Analysts also expect that another interest rate hike will soon push rates to as high as 12% from their current level of 9.5%. Officials are said to be meeting today to decide on what exact course of action to take, but the prospect of some action has appeared to arrest the dramatic decline, which saw the rouble lose 20% of its value in October and 13% of its value this week alone.
Since the start of the year, its value has dropped 48% against the dollar. This morning's sell-off was put down to investors' panic, following the central bank's decision on Wednesday to move towards a free-floating currency.
The bank has capped its daily foreign currency purchases at $350m, abandoning its interventionist policy, which it feared was leading to dollar-hoarding and currency speculation. The move towards a floating currency will allow market forces to set the exchange rate. The one-off intervention is predicted to be significant.
The currency's decline has been attributed to two main factors: the sanctions that have stopped Western goods entering the Russian consumer markets and which have barred Russian banks and companies from raising finance on the EU markets; and the falling oil price, which has left Russia's energy industry – by some distance its largest exporter – in dire financial straits.
It's unclear what the scale of the bank's one-off intervention will be, but urgency has been urged. ING Bank's chief economist in Russia Dmitry Polevoy said: "The longer the regulator waits the harder it will be to find a solution able to stabilise the market. Panic amongst the population is difficult to stop."
Analysts have also been speculating as to the impact an interest hike will have.
Nicholas Ferres, investment director at East Spring Investments, said: "My guess is that the bank will likely need to hike rates to at least 15 per cent and undertake large scale forceful intervention, in order to reintroduce two-way risk in the currency. This was the level required in the 2008 crisis to stabilise the currency."

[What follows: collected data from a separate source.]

W5Cr3N8 (P3m1)

The starting structure is that of WN (P6_3mc), with 3/8 of the W replaced by Cr in one ordered arrangement.

Method
We optimised the atoms and lattice with plane-wave r2SCAN in our DFT code, keeping the symmetry. For comparison we relaxed it with PBEsol (our DFT code).

Computing times, on virtual CPUs of a shared AMD EPYC server
Method | k-points | One run
r2SCAN (our DFT code) | 12×12×1 | 84 s on 2 CPUs
r2SCAN (VASP) | 12×12×1 | not given
PBEsol (our DFT code) | 12×12×1 | 52 s on 2 CPUs
SCAN+rVV10 (VASP) | 12×12×1 | not given
LAK (VASP) | 12×12×1 | not given
HSE06 (our DFT code) | 7×7×1 | 2 min on 4 CPUs
HISS (our DFT code) | 7×7×1 | 3.6 min on 4 CPUs
PBEsol+DMFT (w2dynamics) | 14×14×2 | not given
One run is the wall time to compute the 16-atom cell from scratch, at fixed geometry with those k-points, plus any analysis of its bands, orbitals and charges, which differs between methods. DMFT's k-points and times are for primitive cells, which can have fewer atoms, and one run covers its bands and all the iterations of its loop.

r2SCAN tends to overstate a metal's moments. The density of states is a broadened average over interpolated bands, and can be 20% or more from the value at the Fermi level itself. Bulk W5Cr3N8 was computed with parallel spins. At its relaxed geometry under PBEsol, one antiparallel start ends within 15 meV per magnetic atom, so the true order is left open. That test may not hold for r2SCAN, which finds much larger moments.

Structure
The crystal is trigonal, P3m1 (No. 156), with a = 2.976 Å, c = 23.543 Å. Its sites are N 1b (1/3, 2/3, 0.0135), 1c (2/3, 1/3, 0.1221), 1b (1/3, 2/3, 0.2583), 1c (2/3, 1/3, 0.3664), 1b (1/3, 2/3, 0.5022), 1c (2/3, 1/3, 0.6343), 1b (1/3, 2/3, 0.7683), 1c (2/3, 1/3, 0.8774); Cr 1b (1/3, 2/3, 0.0944), 1b (1/3, 2/3, 0.3389), 1b (1/3, 2/3, 0.8499); W 1c (2/3, 1/3, 0.2070), 1c (2/3, 1/3, 0.4512), 1b (1/3, 2/3, 0.5860), 1c (2/3, 1/3, 0.7178), 1c (2/3, 1/3, 0.9623).

Properties
Property | r2SCAN | PBEsol
Formation energy (eV/atom) | −0.358 | −0.360
Density of states within 0.4 eV of E_F (states/eV per atom) | 0.40 | 0.53

Local-orbital PBEsol in the program CP2K disagrees on the density of states within 0.4 eV of E_F, giving 0.89 states/eV per atom.

Stability
At 0 K, the machine-learned potential SevenNet-0 finds it unstable, with imaginary vibration in a supercell of 64 atoms (down to 70i cm⁻¹).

Magnetic moments of BaY2MnO5 (I4/mcm)

The starting structure is that of BaNd2ZnO5 (I4/mcm), with Zn replaced by Mn, and Nd replaced by Y.

Method
VASP relaxed the atoms and the lattice in PBE+U, with PBE PAW potentials (O, Mn_pv, Y_sv, Ba_sv_GW), a 520 eV cutoff, Gaussian smearing of 0.05 eV, U = 3.9 eV on Mn d and 5×5×5 k-points along the computed cell's own vectors. r2SCAN was run once at that geometry, with no U, from the same starting spins. The spins are collinear and spin–orbit coupling is left out, so no moment has an orbital part. An atom's moment is the part within a sphere round it, so the atoms' moments needn't add up to the cell's. In a test, such moments on V to Ni lay typically 0.2 to 0.4 μB from measured ordered moments. In a test, a search of spin orders like the one below ended with antiparallel spins for three in four known antiferromagnets, and with parallel ones for seven in eight ferromagnets.

Computing times, on virtual CPUs of a shared Intel Xeon server
Method | k-points | Work | Runs | Total CPU time
PBE+U (VASP) | 5×5×5 | 1 cell of 18 atoms, relaxed | 5 | 80 min
r2SCAN (VASP) | 5×5×5 | 1 cell of 18 atoms, fixed geometry | 1 | 40 min
A total includes any relaxation, mostly from another method's geometry, and further runs for band edges, spin states, other properties or references, whose cells and meshes can differ.

The PBE+U formation energy is against the pure elements, each relaxed by the same method but with no U on Mn. It includes the fitted corrections of Wang et al. (2021) that the Materials Project uses: −0.687 eV for each O and −1.668 eV for each Mn. In a test on known compounds, such values lay typically 0.05 eV per atom from measured enthalpies, and over 0.18 in one case of ten. It doesn't show whether the crystal is stable against other compounds.

Results
Property | Method and value
Net spin moment of the 18-atom cell | PBE+U gives 0.00 μB, r2SCAN gives 0.00 μB
Formation energy | PBE+U gives −3.254 eV/atom
Volume | PBE+U gives 14.27 Å³ per atom

In PBE+U the state given has antiparallel spins that cancel, and a gap at the computed k-points. Its spins started with sizes of 5 μB on Mn. The crystal was first relaxed from a start with parallel spins, and one other pattern of signs was then tried at that geometry. That lay 12 meV per atom of Mn below the first state, so it was relaxed in its turn and is the one given. The first had parallel spins, with a net moment of 10.00 μB for this cell. An order that wasn't tried may lie lower. The relaxation kept the symmetry of the atoms and their starting spins. Any distortions of under 0.02 Å were then averaged out.

Structure
The crystal is tetragonal (I4/mcm). Its 18-atom cell in fractional coordinates:
a, b, c = 7.512, 7.512, 7.512 Å; α, β, γ = 127.82°, 127.82°, 76.91°
O 0.7726 0.2726 0.7954
O 0.5228 0.0228 0.7954
O 0.2274 0.7274 0.2046
O 0.7274 0.5228 0.5
O 0.0228 0.2274 0.5
O 0.2726 0.4772 0.5
O 0.9772 0.7726 0.5
O 0.4772 0.9772 0.2046
O 0.5 0.5 0
O 0 0 0
Mn 0.75 0.25 0.5
Mn 0.25 0.75 0.5
Y 0.3237 0.1763 0.5
Y 0.1763 0.6763 0.8526
Y 0.8237 0.3237 0.1474
Y 0.6763 0.8237 0.5
Ba 0.25 0.25 0
Ba 0.75 0.75 0

Spin moments in μB, in the same order of atoms:
PBE+U: 0.03 −0.03 −0.03 0.03 0.03 −0.03 −0.03 0.03 0.00 0.00 4.44 −4.44 0.00 0.00 0.00 0.00 0.00 0.00
r2SCAN: 0.06 −0.06 −0.06 0.06 0.06 −0.06 −0.06 0.06 0.00 0.00 4.29 −4.29 0.00 0.00 0.00 0.00 0.00 0.00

Crystal record: Fe4Co2MnNi (Pmmm)

This crystal was modelled from Fe2CoNi (Pmmm; itself made from NiFe by substitution) by making a 1 + 1 superlattice of Ni and Mn (001) planes ({100} on the underlying tetragonal axes).

How was it computed?
Quantum ESPRESSO relaxed the cell in PBEsol, with GBRV 1.5 ultrasoft PBEsol pseudopotentials, cutoffs of 45 Ry for the orbitals and 360 Ry for the density, and Gaussian smearing of 0.1 eV. A copy was also relaxed with the machine-learned potential SevenNet-l3i5.

Computing times, on virtual CPUs of a shared Intel Xeon server
Method | k-points | One run
PBEsol (Quantum ESPRESSO) | 15×11×4 | 7.2 min on 16 CPUs
SevenNet-l3i5 | n/a | under 1 s on 1 CPU
One run is the wall time to compute the 8-atom cell from scratch, at fixed geometry with those k-points, plus any analysis of its bands, orbitals and charges, which differs between methods.

The formation energy's elemental references include antiferromagnetic fcc Mn. The spins were started parallel, and another order may lie lower.

What does the calculation predict?
Formation energy (eV/atom): SevenNet-l3i5 gives −0.065
Volume per atom (Å³): SevenNet-l3i5 gives 10.86
Bulk modulus (GPa): SevenNet-l3i5 gives 245

What is known of its stability?
At 0 K, SevenNet-l3i5 finds no imaginary vibration in a supercell of 64 atoms.

Where are the atoms?
data_Fe4Co2MnNi
_symmetry_space_group_name_H-M 'Pmmm'
_symmetry_Int_Tables_number 47
_cell_length_a 2.46
_cell_length_b 3.486
_cell_length_c 9.884
_cell_angle_alpha 90
_cell_angle_beta 90
_cell_angle_gamma 90
loop_
_atom_site_label
_atom_site_fract_x
_atom_site_fract_y
_atom_site_fract_z
Fe1 0 0 0.3729
Fe2 0 0 0.1245
Co1 0.5 0.5 0.2483
Mn1 0.5 0.5 0
Ni1 0.5 0.5 0.5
Crystal record: Ba4Mg2PdAuSn4 (Imm2)

This crystal was modelled from Ba2MgAuSn2 (P-6m2) by replacing 50% of the Au by Cu in an ordered pattern, then replacing Cu by Pd.

Method
Structure relaxed by r2SCAN in a DFT program. Relaxed separately: the hybrid HSE06, PBEsol and the machine-learned potential PET-OMat-S.

Computing times, on virtual CPUs of a shared AMD EPYC server
Method | k-points | One run
r2SCAN | 6×6×6 | 2.3 min on 2 CPUs
PBEsol | 6×6×6 | 3.9 min on 1 CPU
HSE06 | 6×6×6 | 88 s on 16 CPUs
HSE12s | 6×6×6 | 88 s on 16 CPUs
PET-OMat-S | n/a | under 1 s on 1 CPU
One run is the wall time to compute the 12-atom cell from scratch, at fixed geometry with those k-points, plus any analysis of its bands, orbitals and charges, which differs between methods.

HSE06 tends to make a metal's bands too wide and its moments too large, so a GGA is often nearer to measurement. The density of states is a broadened average over interpolated bands, and can be 20% or more from the value at the Fermi level itself.

Properties
Property | r2SCAN | HSE06 | PBEsol | PET-OMat-S
Formation energy (eV/atom) | −0.661 | −0.631 | −0.586 | −0.582
Volume per atom (Å³) | 33.44 | 33.49 | 31.68 | 33.83
Bulk modulus (GPa) | n/a | n/a | 34 | 32
Density of states within 0.4 eV of E_F (states/eV per atom) | 0.74 | 0.66 | 0.82 | n/a
Shear modulus (GPa) | n/a | n/a | 13 | 15
Debye temperature from elasticity (K) | n/a | n/a | 156 | 165
Highest phonon at Γ (cm⁻¹) | 271 | n/a | 269 | 258

It has no band gap in r2SCAN. It has none in HSE06 or HSE12s either.

Stability
At 0 K, r2SCAN finds no imaginary vibration at the zone centre.

Structure
The crystal is orthorhombic (Imm2). Its primitive cell in extended XYZ format, in Å:
12
Lattice="-4.7971 0 0 0 8.3185 0 2.3986 -4.1592 -10.055" pbc="T T T"
Mg 0 2.773 -0.02
Mg 0 2.773 -10.035
Sn -2.399 -1.463 -5.027
Sn 0 2.854 -5.027
Sn -2.399 1.381 -0.025
Sn -2.399 1.381 -10.03
Ba -2.399 4.168 -7.428
Ba 0 -0.016 -7.378
Ba -2.399 4.168 -2.627
Ba 0 -0.016 -2.677
Pd 0 5.583 -5.027
Au -2.399 1.369 -5.027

Meanwhile, Neil Shearing of Capital Economics has been drawing comparisons with similar interest rate interventions. "There are there examples of emerging market central banks having raised interest rates to defend currencies in recent years: Hungary (2008), India (2012) and Turkey (January this year). The average size of the increase was 340bps and, on average, interest rates were raised to 11.25%," he wrote in a note.